Thread: [18] clarify the difference between pg_wchar, wchar_t, and Unicode code points
[18] clarify the difference between pg_wchar, wchar_t, and Unicode code points
From
Jeff Davis
Date:
I'm not sure I understand all of the history behind pg_wchar, but it seems to be some blend of: (a) Postgres's own internal representation of a decoded character (b) libc's wchar_t (c) Unicode code point For example, Postgres has its own encoding/decoding routines, so (a) is the most obvious definition. When the server encoding is UTF-8, the internal representation is a Unicode code point, which is convenient for the builtin and ICU providers, as well as some (most? all?) libc implementations. Other encodings have different represenations which seem to favor the libc provider. pg_wchar is also passed directly to libc routines like iswalpha_l() (see pg_wc_isalpha()), which is depending on definition (b). We guard it with: if (sizeof(wchar_t) >= 4 || c <= (pg_wchar) 0xFFFF) to ensure that the pg_wchar is representable in the libc's wchar_t type. As far as I can tell this is still no guarantee of correctness; it's just a sanity check. I didn't find an obviously better way of doing it, however. When using ICU, we also pass a pg_wchar directly to ICU routines, which depends on definition (c), and can lead to problems like: https://www.postgresql.org/message-id/e7b67d24288f811aebada7c33f9ae629dde0def5.camel@j-davis.com The comment at the top of pg_regc_locale.c explains some of the above, but not all. I'd like to organize this a bit better: * a new typedef for a Unicode code point ("codepoint"? "uchar"?) * a no-op conversion routine from pg_wchar to a codepoint that would assert that the server encoding is UTF-8 (#ifndef FRONTEND, of course) * a no-op conversion routine from pg_wchar to wchar_t that would be a good place for a comment describing that it's a "best effort" and may not be correct in all cases We could even go so far as to make the pg_wchar type not implicitly- castable, so that callers would be forced to convert it to either a wchar_t or a code point. Tom also suggested here: https://www.postgresql.org/message-id/360857.1701302164%40sss.pgh.pa.us that we don't necessarily need to use libc at all, and I like that idea. Perhaps the suggestions above are a step in that direction, or perhaps we can skip ahead? I intend to submit a patch for the July CF. Thoughts? Regards, Jeff Davis
Re: [18] clarify the difference between pg_wchar, wchar_t, and Unicode code points
From
Peter Eisentraut
Date:
On 16.04.24 01:40, Jeff Davis wrote: > I'm not sure I understand all of the history behind pg_wchar, but it > seems to be some blend of: > > (a) Postgres's own internal representation of a decoded character > (b) libc's wchar_t > (c) Unicode code point > > For example, Postgres has its own encoding/decoding routines, so (a) is > the most obvious definition. (a) is the correct definition, I think.
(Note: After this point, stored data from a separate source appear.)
K2HgSe (Fm-3m)

This crystal was modelled from Cs2HgSe (Fm-3m) by replacing Cs by K.

Structure relaxed by HSE06 in the program VASP. Also run on that structure: rSCAN (GPAW). Relaxed separately: r2SCAN (VASP) and the machine-learned potential SevenNet-0.

Computing times, on virtual CPUs of a shared Intel Xeon server
Method | k-points | One run
HSE06 (VASP) | 4×4×4 | not given
r2SCAN (VASP) | 6×6×6 | not given
rSCAN (GPAW) | 6×6×6 | 58 s on 2 CPUs
mTASK (VASP) | 6×6×6 | not given
r2SCANh (VASP) | 3×3×3 | not given
SevenNet-0 | n/a | under 1 s on 1 CPU
One run is the wall time to compute the 4-atom cell from scratch, at fixed geometry with those k-points, plus any analysis of its bands, orbitals and charges, which differs between methods. Semilocal runs correct the energies, forces and stresses of HSE06 (VASP) for a coarse k-mesh, and a single run's time leaves them out.

Spin-orbit coupling is left out of the properties listed below, though the crystal holds Hg.

The crystal is cubic (Fm-3m). Its primitive cell in extended XYZ format, in Å:
4
Lattice="0 4.0171 4.0171 4.0171 0 4.0171 4.0171 4.0171 0" pbc="T T T"
Se 4.017 4.017 4.017
K 2.009 2.009 2.009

The other ones are just occasional conveniences, and occasionally wrong. > When using ICU, we also pass a pg_wchar directly to ICU routines, which > depends on definition (c), and can lead to problems like: > > https://www.postgresql.org/message-id/e7b67d24288f811aebada7c33f9ae629dde0def5.camel@j-davis.com That's just a plain bug, I think. It's missing the encoding check that for example pg_strncoll_icu() does. > The comment at the top of pg_regc_locale.c explains some of the above, > but not all. I'd like to organize this a bit better: > > * a new typedef for a Unicode code point ("codepoint"? "uchar"?) > * a no-op conversion routine from pg_wchar to a codepoint that would > assert that the server encoding is UTF-8 (#ifndef FRONTEND, of course) > * a no-op conversion routine from pg_wchar to wchar_t that would be a > good place for a comment describing that it's a "best effort" and may > not be correct in all cases I guess sometimes you really want to just store an array of Unicode code points. But I'm not sure how this would actually address coding mistakes like the one above. You still need to check the server encoding and do encoding conversion when necessary.